The ongoing legal battle between Ripple Labs and the US Securities and Exchange Commission (SEC) has entered yet another phase of delay.

Both parties have now requested the US Court of Appeals for the Second Circuit to pause proceedings, this time until 15 August 2025, as they attempt to settle the matter out of court.

This request follows a series of developments in the case, including failed motions, revised penalty proposals, and ongoing efforts to lift an existing injunction against Ripple’s activities.

SEC and Ripple seek settlement and injunction relief

Ripple and the SEC have jointly filed a motion asking the district court to dissolve the permanent injunction imposed on Ripple Labs and reduce the financial penalty from $125 million to $50 million.
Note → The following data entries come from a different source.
First-principles data

dolomite-type SrSn(BO3)2, (10-14) facet, slab: large by the study of adsorption in HSE06 (starting from r²SCAN's structures) → E_ads of NH3 (HSE06) -1.23 eV
Ba2In2O5 (space group Ima2) by r²SCAN+rVV10 → average volume per atom 16.9 Å³ per atom; vs measured: volume 16.97 Å³/atom (diffraction)
Gd2Ti2O7 pyrochlore by r2SCAN → maximum on-site magnetic moment 6.82 μ_B, saturation magnetization 0.00 T, energy of the lowest non-ferromagnetic order relative to the ferromagnetic state -3 meV per magnetic atom; vs measured: ordered moment 7 μB (pyrochlore, polycrystal, for Gd, 0.8 K, on the ordered three quarters of Gd spins, intermediate phase, 160Gd-enriched, polarised neutron diffraction)
Mo3 O12 Sc2 (space group Pbcn, No. 60) by r²SCAN+U → K_0 33 GPa
Ba2 In1 O6 Ru1 (space group P-3m1, No. 164), (01-11) facet by r2SCAN → vacuum work function 4.01 eV
Cd3 O5 Si1 (space group P4/nmm, No. 129), (101) facet by band alignment in G0W0 (on r²SCAN's bands) → G0W0 electron affinity 4.52 eV, G0W0 driving force for photocatalytic hydrogen evolution at pH 7 -0.50 eV, hole driving force for water oxidation (G0W0, pH 7) 2.16 eV, lower of the G0W0 driving forces for HER and OER on the most stable facet at pH 7 -0.50 eV
Ca1 Cd7 Cu16 S32 Si8 (space group Cm, No. 8) by HSE06 → magnetic moment 0.00 μB/atom
Al1 Cr8 O48 Te8 Y7 (space group P-1, No. 2), (0001) facet by r²SCAN+U → IP 6.13 eV
Al16 Hg1 Ni7 O32 (space group Cm, No. 8) by r²SCAN+U → K_0 206 GPa
In2 Mg2 S5 (space group P-3m1, No. 164), (0001) facet by the study of adsorption in HSE06+D4 (starting from r²SCAN's structures) → adsorption energy of oxygen from HSE06 with the D4 dispersion correction 2.79 eV, adsorption energy of sulfur from HSE06 with the D4 dispersion correction 1.89 eV, HSE06+D4 adsorption energy difference (O minus S) 0.906 eV
La1 Li3 Sb2 (space group P-3m1, No. 164) by HSE06 → computed VBM–CBM gap 0.44 eV
Ca1 Ge4 O9 (space group P321, No. 150) by r2SCAN → high-frequency dielectric constant ε_∞ (r2SCAN) 3.26
Ga4 O7 Sr1 (space group C2/c, No. 15), (201) facet by r²SCAN+rVV10 → specific surface energy 1.34 J m-2
rhombohedral LaFeO3, (10-14) facet by r²SCAN+U → cation-site CO adsorption energy -0.32 eV
YCu4Si2 (space group Cmmm) by r2SCAN → computed VBM–CBM gap 0.00 eV
ZrPtAl (space group P-62m) by r2SCAN → shear modulus μ 55 GPa, Young's modulus 149 GPa
K2MnO3 (space group Cmcm) by r2SCAN → E_f(V_O) at the surface 3.49 eV
Pt1 Sr1 Zn1 (space group Cmcm, No. 63), (011) facet by r2SCAN → vacuum work function 2.88 eV
triclinic WO3 (space group P-1) by r2SCAN → K_0 42 GPa; vs measured: WO3 (P21/c): bulk modulus 27 GPa
Ag1 Tb2 Zn1 (space group P4/mmm, No. 123), neutral vacancy on the zinc sublattice by r²SCAN+rVV10 (remark: 4f moments left out) → M_tot(with vacancy) − M_tot(pristine) 0.00 μ_B
B2 Os1 Sc1 (space group Pnma, No. 62) by r²SCAN+rVV10 → shear modulus μ 142 GPa, Young's modulus 357 GPa
Ge1 Rh5 V2 (space group P4/mmm, No. 123) by r2SCAN → shear modulus μ 99 GPa, Young's modulus 262 GPa
Ag1 Bi2 K1 O4 (space group C2/m, No. 12) by r²SCAN+rVV10 → K_0 39 GPa
Rh2 Ru1 (space group I4/mmm, No. 139), (103) facet by RPBE → DFT-RPBE adsorption energy E_ad of molecularly adsorbed H2O -0.20 eV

This is part of a larger attempt to resolve the case through a settlement rather than continuing with a protracted appeals process.

The background to this stems from April 2025, when the two sides submitted a request for an “indicative ruling” to modify a final judgment.
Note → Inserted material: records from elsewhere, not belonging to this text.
Compound & Symmetry & Theory & Volume per atom [A^3/atom] \\
\hline
RuPt$_{2}$Ni$_{2}$Ga$_{5}$ & P4mm, #99 & PET-OMat-S (machine-learned potential) & 13.9 \\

First-principles data

According to DFT (PBE), CsGaSi₂S₆ in P1, no. 1 has a mean atomic volume of 25.6 Å³/atom.
At the r2SCAN meta-GGA level, Yb₂Ga in Pnma, no. 62 shows a mean atomic volume of 25.9 Å³/atom.
At the r2SCAN meta-GGA level, Ba2LaTaO6 in R-3 shows a mean atomic volume of 16.2 Å³/atom.
At the r2SCAN meta-GGA level, KReCl₆ in P4₂/m, no. 84 shows a mean atomic volume of 28.3 Å³/atom.
According to DFT (PBE), YFe₃Ir₂ in P6/mmm, no. 191 has a mean atomic volume of 15.9 Å³/atom.
At the r2SCAN meta-GGA level, Li₄Pt₃O₈ in R3̄m, no. 166 shows a mean atomic volume of 10.6 Å³/atom.
According to r²SCAN+D4, Mo₂TeBr₅ in C2/m, no. 12 has a mean atomic volume of 28.7 Å³/atom.
According to r2SCAN meta-GGA, SrCuScTe₂Se in Cmcm, no. 63 has a mean atomic volume of 26.0 Å³/atom.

The aim was to allow Judge Analisa Torres to revise the court’s original orders in light of ongoing negotiations.

However, on 13 May, Judge Torres rejected the request, stating that the motion failed to meet the required “exceptional circumstances” standard needed to modify a final ruling under Rule 62.1.

Despite this setback, Ripple and the SEC returned with a new motion on June 12, again asking the court to reconsider the existing injunction and accept the revised $50 million settlement figure.

At the time of writing, this motion is still pending, and the court has not yet issued a decision.

SEC status update urges suspension until August 15

The SEC filed a new status report on 16 June, requesting that the appeals process be put on hold until at least 15 August.

The report argues that continuing the appeal during this interim period would be inefficient and potentially unnecessary if the district court rules in favour of the joint motion.

The pause has not yet been granted. The request remains under consideration by the Second Circuit.

Earlier this year, a similar delay had been requested, underscoring both parties’ shared interest in resolving the case through negotiation rather than extended litigation.

The strategy appears to be aimed at conserving resources and avoiding a drawn-out appeals process, which could stretch into 2026 without resolution.

XRP price steady amid legal uncertainty

Amid the legal developments, XRP has shown some resilience in the market.

As of the latest data, XRP is trading at $2.21, reflecting a modest rise in the past 24 hours. The token’s total market capitalisation currently stands at $130.5 billion.

Market watchers suggest that a favourable court ruling could potentially remove barriers for Ripple’s business operations and inject new momentum into the XRP token’s performance.

No final outcome has yet been reached, but if the district court agrees to dissolve the injunction and endorse the $50 million settlement, it could mark a turning point in the long-running regulatory conflict.

For now, all eyes remain on Judge Torres’ decision, and its potential impact on both Ripple and the broader crypto regulatory environment.